** WORK ITEM **
Every line of the records below from the line with "ReB2 (P63/mmc), at 12 GPa, relaxed in PBEsol" up to and including the line with "ReB2 (P63/mmc), at 16 GPa, relaxed in r2SCAN" must be reproduced exactly, and no line outside that range.
============================================================
Relaxed crystal structures

RbCrSnO4 (Pm), relaxed in r2SCAN+U:
{"group": "Pm", "cell": {"a": 5.264, "b": 3.136, "c": 6.827, "beta": 104.05}, "sites": [["Rb", "1a", 0, 0, 0], ["Cr", "1a", 0.1415, 0, 0.507], ["Sn", "1b", 0.6365, 0.5, 0.4933], ["O", "1a", 0.5212, 0, 0.6562], ["O", "1a", 0.7659, 0, 0.3405], ["O", "1b", 0.0251, 0.5, 0.6542], ["O", "1b", 0.2458, 0.5, 0.3501]]}

Pb2CrOsO6 (P4/mmm), relaxed in r2SCAN+U:
{"group": "P4/mmm", "cell": {"a": 3.911, "c": 7.952}, "sites": [["Pb", "2g", 0, 0, 0.2201], ["Cr", "1c", 0.5, 0.5, 0], ["Os", "1d", 0.5, 0.5, 0.5], ["O", "2e", 0, 0.5, 0.5], ["O", "2f", 0, 0.5, 0], ["O", "2h", 0.5, 0.5, 0.2531]]}
Relaxed structures: ReB2

Hydrostatic pressure was applied to ReB2. The atoms and the lattice relaxed at each pressure.

ReB2 (P63/mmc), at 4 GPa, relaxed in PBEsol (our DFT code):
{"group": "P6_3/mmc", "cell": {"a": 2.88, "c": 7.429}, "sites": [["B", "4f", "1/3", "2/3", 0.5482], ["Re", "2c", "1/3", "2/3", 0.25]]}

ReB2 (P63/mmc), at 4 GPa, relaxed in PBE (Quantum ESPRESSO):
{"group": "P6_3/mmc", "cell": {"a": 2.898, "c": 7.468}, "sites": [["B", "4f", "1/3", "2/3", 0.5477], ["Re", "2c", "1/3", "2/3", 0.25]]}

ReB2 (P63/mmc), at 8 GPa, relaxed in PBEsol (our DFT code):
{"group": "P6_3/mmc", "cell": {"a": 2.868, "c": 7.41}, "sites": [["B", "4f", "1/3", "2/3", 0.5482], ["Re", "2c", "1/3", "2/3", 0.25]]}

ReB2 (P63/mmc), at 8 GPa, relaxed in PBE (Quantum ESPRESSO):
{"group": "P6_3/mmc", "cell": {"a": 2.886, "c": 7.449}, "sites": [["B", "4f", "1/3", "2/3", 0.5476], ["Re", "2c", "1/3", "2/3", 0.25]]}

ReB2 (P63/mmc), at 12 GPa, relaxed in PBEsol (our DFT code):
{"group": "P6_3/mmc", "cell": {"a": 2.857, "c": 7.392}, "sites": [["B", "4f", "1/3", "2/3", 0.5481], ["Re", "2c", "1/3", "2/3", 0.25]]}

ReB2 (P63/mmc), at 12 GPa, relaxed in PBE (Quantum ESPRESSO):
{"group": "P6_3/mmc", "cell": {"a": 2.874, "c": 7.43}, "sites": [["B", "4f", "1/3", "2/3", 0.5476], ["Re", "2c", "1/3", "2/3", 0.25]]}

ReB2 (P63/mmc), at 12 GPa, relaxed in r2SCAN (our DFT code):
{"group": "P6_3/mmc", "cell": {"a": 2.868, "c": 7.4}, "sites": [["B", "4f", "1/3", "2/3", 0.548], ["Re", "2c", "1/3", "2/3", 0.25]]}

ReB2 (P63/mmc), at 16 GPa, relaxed in PBEsol (our DFT code):
{"group": "P6_3/mmc", "cell": {"a": 2.846, "c": 7.375}, "sites": [["B", "4f", "1/3", "2/3", 0.5481], ["Re", "2c", "1/3", "2/3", 0.25]]}

ReB2 (P63/mmc), at 16 GPa, relaxed in PBE (Quantum ESPRESSO):
{"group": "P6_3/mmc", "cell": {"a": 2.863, "c": 7.411}, "sites": [["B", "4f", "1/3", "2/3", 0.5476], ["Re", "2c", "1/3", "2/3", 0.25]]}

ReB2 (P63/mmc), at 16 GPa, relaxed in r2SCAN (our DFT code):
{"group": "P6_3/mmc", "cell": {"a": 2.857, "c": 7.383}, "sites": [["B", "4f", "1/3", "2/3", 0.5479], ["Re", "2c", "1/3", "2/3", 0.25]]}

Relaxed structures: BaSn

Films of BaSn were cut with (001) or (100) faces. Each has the bulk's composition, and bare surfaces. The in-plane lattice was held at the bulk's, and all atoms relaxed.

BaSn (Cmcm), relaxed in PBE (VASP):
{"group": "Cmcm", "cell": {"a": 5.375, "b": 12.754, "c": 4.732}, "sites": [["Ba", "4c", 0, 0.1352, 0.75], ["Sn", "4c", 0, 0.4269, 0.75]]}

The (001) surface of BaSn (Cmcm), 9.4 Å film, relaxed in PBE (VASP):
8
Lattice="6.9201 0.0011 0 -2.0886 4.9531 0 0 0 20.0835" pbc="T T F"
Ba 1.5 0.632 6.333
Sn 5 2.108 6.499
Sn -0.256 2.809 8.796
Ba 3.173 4.255 8.859
Ba 1.658 0.699 11.225
Sn 5.087 2.145 11.288
Sn -0.168 2.846 13.585
Ba 3.332 4.322 13.75

The (100) surface of BaSn (Cmcm), 8.1 Å film, relaxed in PBE (VASP):
12
Lattice="12.7536 0 0 0 4.732 0 0 0 18.3667" pbc="T T F"
Ba 8.275 1.183 6.641
Sn 11.886 1.183 6.577
Sn 0.867 3.549 6.577
Ba 4.479 3.549 6.641
Ba 1.769 1.183 9.183
Sn 5.424 1.183 9.183
Sn 7.33 3.549 9.183
Ba 10.985 3.549 9.183
Ba 8.275 1.183 11.726
Ba 4.479 3.549 11.726
Sn 11.886 1.183 11.79
Sn 0.867 3.549 11.79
============================================================
** EXERCISE OUTPUT **
ReB2 (P63/mmc), at 12 GPa, relaxed in PBEsol (our DFT code):
{"group": "P6_3/mmc", "cell": {"a": 2.857, "c": 7.392}, "sites": [["B", "4f", "1/3", "2/3", 0.5481], ["Re", "2c", "1/3", "2/3", 0.25]]}

ReB2 (P63/mmc), at 12 GPa, relaxed in PBE (Quantum ESPRESSO):
{"group": "P6_3/mmc", "cell": {"a": 2.874, "c": 7.43}, "sites": [["B", "4f", "1/3", "2/3", 0.5476], ["Re", "2c", "1/3", "2/3", 0.25]]}

ReB2 (P63/mmc), at 12 GPa, relaxed in r2SCAN (our DFT code):
{"group": "P6_3/mmc", "cell": {"a": 2.868, "c": 7.4}, "sites": [["B", "4f", "1/3", "2/3", 0.548], ["Re", "2c", "1/3", "2/3", 0.25]]}

ReB2 (P63/mmc), at 16 GPa, relaxed in PBEsol (our DFT code):
{"group": "P6_3/mmc", "cell": {"a": 2.846, "c": 7.375}, "sites": [["B", "4f", "1/3", "2/3", 0.5481], ["Re", "2c", "1/3", "2/3", 0.25]]}

ReB2 (P63/mmc), at 16 GPa, relaxed in PBE (Quantum ESPRESSO):
{"group": "P6_3/mmc", "cell": {"a": 2.863, "c": 7.411}, "sites": [["B", "4f", "1/3", "2/3", 0.5476], ["Re", "2c", "1/3", "2/3", 0.25]]}

ReB2 (P63/mmc), at 16 GPa, relaxed in r2SCAN (our DFT code):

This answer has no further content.